This has nothing to do with “locker room talk,” but everything to do with rape culture & violence against women.
I generally avoid posting a lot of political stuff on G+ but save that for Facebook, but I think this is a topic that goes well beyond politics and speaks directly to the heart of feminism, equal rights, women’s safety, and more.
I have been revolted by the tape of Trump bragging about trying to have sex with a married woman, then bragging about what can only be described as sexual assault. No need for me to repeat everything, as it’s been plastered all over American media for 4 days now.
Beyond the sheer disgust at his words, however, is my disgust at the attempts to justify and normalize what he said that he did. In particular, the attempts to brush it off by the evangelical Christian movement as “just words” or “locker room talk.” I mean….what the hell kind of locker rooms do these people hang out in? Never in my life have I heard a guy bragging about sexually assaulting a woman by kissing or groping her against her will; not in locker rooms – not anywhere!

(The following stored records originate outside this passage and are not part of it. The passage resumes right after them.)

At the rVV10 level, CaGe3S4 (Pm) (-1.2% biaxial strain in the (010) plane) shows a first-shell Ge bond distance (max.) of 3.106 Å and a strain perpendicular to the (010) plane of 0.707 %.
At the PBEsol level, Al₂O₃ (#160) ((10-10)-plane biaxial strain: +2.4%, cell clamped out of plane) shows a strain energy of 15.00 meV/atom and an average in-plane stress (σ_xx + σ_yy)/2 (tensile > 0) of 10.50 GPa.
According to r2SCAN, CaMg3Au4 (P4/mmm) has a heat of formation of -0.6 eV/atom.
At the LDA level, CaTlSeBr (#160) (remark: without LO-TO splitting) shows a highest-frequency Γ mode without LO–TO splitting of 221 cm^-1.
According to r²SCAN+D3(BJ), Mg6ZnGa (Pm-3) has a DOS near E_F (about ±0.2 eV) of 0.294 states/eV per atom.
According to r2SCAN, Ta₂Mo₅ (#139) has a calculated density of 12.29 g/cm3, an average distance from each atom to its closest neighbor of 2.746 Å, an a-axis lattice constant of 3.182 Å, a cell parameter along the c axis of 22.46 Å and a mean radius of the first coordination shell around the molybdenum site of 2.895 Å.
According to HSE12s+SOC, TaNbTiSnS₈ (#2) has a calculated band-gap energy of 0.0 eV.
According to TASK, HgTe (#154) has a calculated band-gap energy of 1.4 eV. In experiments on HgTe (F-43m), the band gap is 0.0 eV (300 K).
At the PET-OMAD-S (machine-learned potential) level, Be3N2 (P63/mmc) shows a lowest optical phonon frequency at Γ (imaginary shown as negative) of 236.6 cm^-1.
At the PBEsol level, NbRu4Zn2Ge (P4/mmm) shows a DOS near E_F (about ±0.2 eV) of 0.800 states/eV per atom, an arithmetic mean of the Voigt and Reuss shear moduli of 99.75 GPa, an E_Hill of 262.8 GPa, a C11 of 384.6 GPa, a C12 of 136.9 GPa and a C13 of 193.4 GPa.
According to r2SCAN, NiCuZnAl (F-43m) (on the lattice of PdCuZnAl) has a magnetic moment per atom of 0.0 μ_B/atom.
According to PET-MAD-S 1.6 (machine-learned potential), PdSnF6 (R-3) (+1.5% biaxial strain in the (0001) plane) (remark: without LO-TO splitting) has a highest-frequency Γ mode without LO–TO splitting of 527 cm^-1.
At the PBEsol level, zircon (ZrSiO₄) shows an average volume per atom of 11 Å³/atom. Experimentally, it has a volume of 10.88 Å³/atom (diffraction).
According to HSE06, TeO₂ (#43) (P = 15 GPa) has a relative change in volume ΔV/V_0 of -21.84 %.
At the PET-OMAD-S (machine-learned potential) level, LiScPd₂ (#123) (remark: doubtful: the cell and its end members may not have kept one structure) shows an E_mix (ref. ScPd and LiPd, both Pm-3m) of -85.85 meV/atom.
According to PET-OMAD-S (machine-learned potential), Cd₂SiSeS₃ (#1) (in the unit cell of Hg₂SiSeS₃) has a lowest optical phonon frequency at Γ (imaginary shown as negative) of 61.22 cm^-1.
According to RS-DDH, InB₃N₄ (#215) (biaxial ε_∥ = +2%, (111) plane) has a calculated smallest direct gap of 4.659 eV.
According to HSE06, Hf₃TaN₃ (#160) has an average volume per atom of 13 Å³/atom.
At the r²SCAN+D3(BJ) level, TaIrAl (#107) shows a heat of formation of -0.7 eV/atom.
According to PBEsol, MgTiRhIn (F-43m) has a compression modulus of 131 GPa.
According to PBEsol, Al₂GeS (#122) (biaxial ε_∥ = -1.5%, (110) plane) has a lowest optical phonon frequency at Γ (imaginary shown as negative) of 83.02 cm^-1.
At the LDA level, ScPtAg (#107) shows a calculated band-gap energy of 0.0 eV.
According to PBEsol, Si₇C₅ (#157) has a Vickers hardness predicted by an empirical model of 21.61 GPa, an aggregate compressional wave velocity V_P of 11.11 km/s, a polycrystalline transverse sound velocity of 6.856 km/s and a Debye temperature from elastic constants of 992.7 K.
At the PBEsol level, Ga6PAs5 (C222) (remark: doubtful) shows an average high-frequency dielectric constant of 13.38, an average lattice thermal conductivity at room temperature of 28.49 W/m-K, an average κ_L at room temperature (isotopically pure) of 28.89 W/m-K and a n_∞ (orientational average) of 3.657.
At the PBEsol level, La4CuIn3 (Pmm2) (+0.5% uniaxial strain along [010]) (remark: without LO-TO splitting) shows a highest-frequency Γ mode without LO–TO splitting of 170 cm^-1.
According to evGW0@r²SCAN, Ga₂SeTe₂ (#9) has a calculated band-gap energy of 2.3 eV. Experiment gives Ga2SeTe2 (defect zincblende with ordered vacancy planes, F-43m) a band gap of 1.22 eV (optical transmission and reflectance).
According to r2SCAN, SrCa₅O₆ (#12) (biaxial ε_∥ = -0.5%, (001) plane) has an a-axis lattice constant of 5.924 Å, a unit-cell edge length b of 10.26 Å, a cell parameter along the c axis of 5.961 Å, a calculated density of 3.729 g/cm3, an average distance from each atom to its closest neighbor of 2.373 Å and a smallest first-neighbour distance of strontium of 2.488 Å.
According to MACE-MPA-0 (machine-learned potential), Cu2AlBiO6 (R3) has a heat of formation of -1.3 eV/atom.
According to HSE06, Ta₂BeCo₃ (#166) (in the unit cell of Ta₂BeNb₃) has a DOS near E_F (about ±0.2 eV) of 0.434 states/eV per atom, a spin polarization around the Fermi energy of -32.91 % and a maximum spin magnetic moment on a single atom of 2.270 Bohr magnetons.
At the MS-B86bl level, beta-MoGe2 (I4/mmm) (+4.5% shear strain between [001] and [100]) shows a DOS near E_F (about ±0.2 eV) of 0.192 states/eV per atom, an average band velocity magnitude at E_F of 4.149 10⁵ m/s, a strain energy of 16.61 meV/atom and a stress in shear of 7.493 GPa.
At the HSE12s level, dhcp Pd (-1.6% uniaxial strain parallel to [11-20]) (remark: without LO-TO splitting) shows a highest-frequency Γ mode without LO–TO splitting of 216 cm^-1.
At the SevenNet-l3i5 (machine-learned potential) level, MoCoAl₂ (#123) (remark: not the ground state; doubtful: it relaxed to a cell whose proportions differ from the given one's by over 8%) shows an arithmetic mean of the Voigt and Reuss shear moduli of 49.35 GPa, an E_Hill of 134.6 GPa, a C11 of 248.2 GPa, a C12 of 100.8 GPa, a C13 of 157.2 GPa and a C33 of 167.2 GPa.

Right now, I don’t give a damn about what Bill Clinton did; to a certain extent, it’s not even just about what Trump talked about doing. The fucking problem is that people are trying to pass this off as “just the way guys talk when they’re alone,” as if that makes it ok! First of all, if that’s the way you talk with guys, then you have a serious problem. Second of all, that does NOT make it ok. There are NO situations that EVER justify talking like Trump was talking. Ever!
This is nothing more than an attempt to normalize violence against women; to rationalize the idea that men can do what they want; to say that it’s ok for men to talk and act in ways that treat women as nothing more than sexual objects. And all of that is absolutely wrong.
In the end, only we men can change this. We must ensure that all boys are taught to respect women as equals; ensure that perpetrators of sexual assault like Brock Turner are punished severely under the law; ensure that women are protected under the legal system; we are the ones who must make the change so that women don’t have to fear being victimized at work, at home, out running, at the gym or bars.
So as the athletes and coaches say in this article, Trump’s words were not and are not “just locker room talk.” Those words were rape culture come to life and can not ever be tolerated, justified, rationalized, or normalized.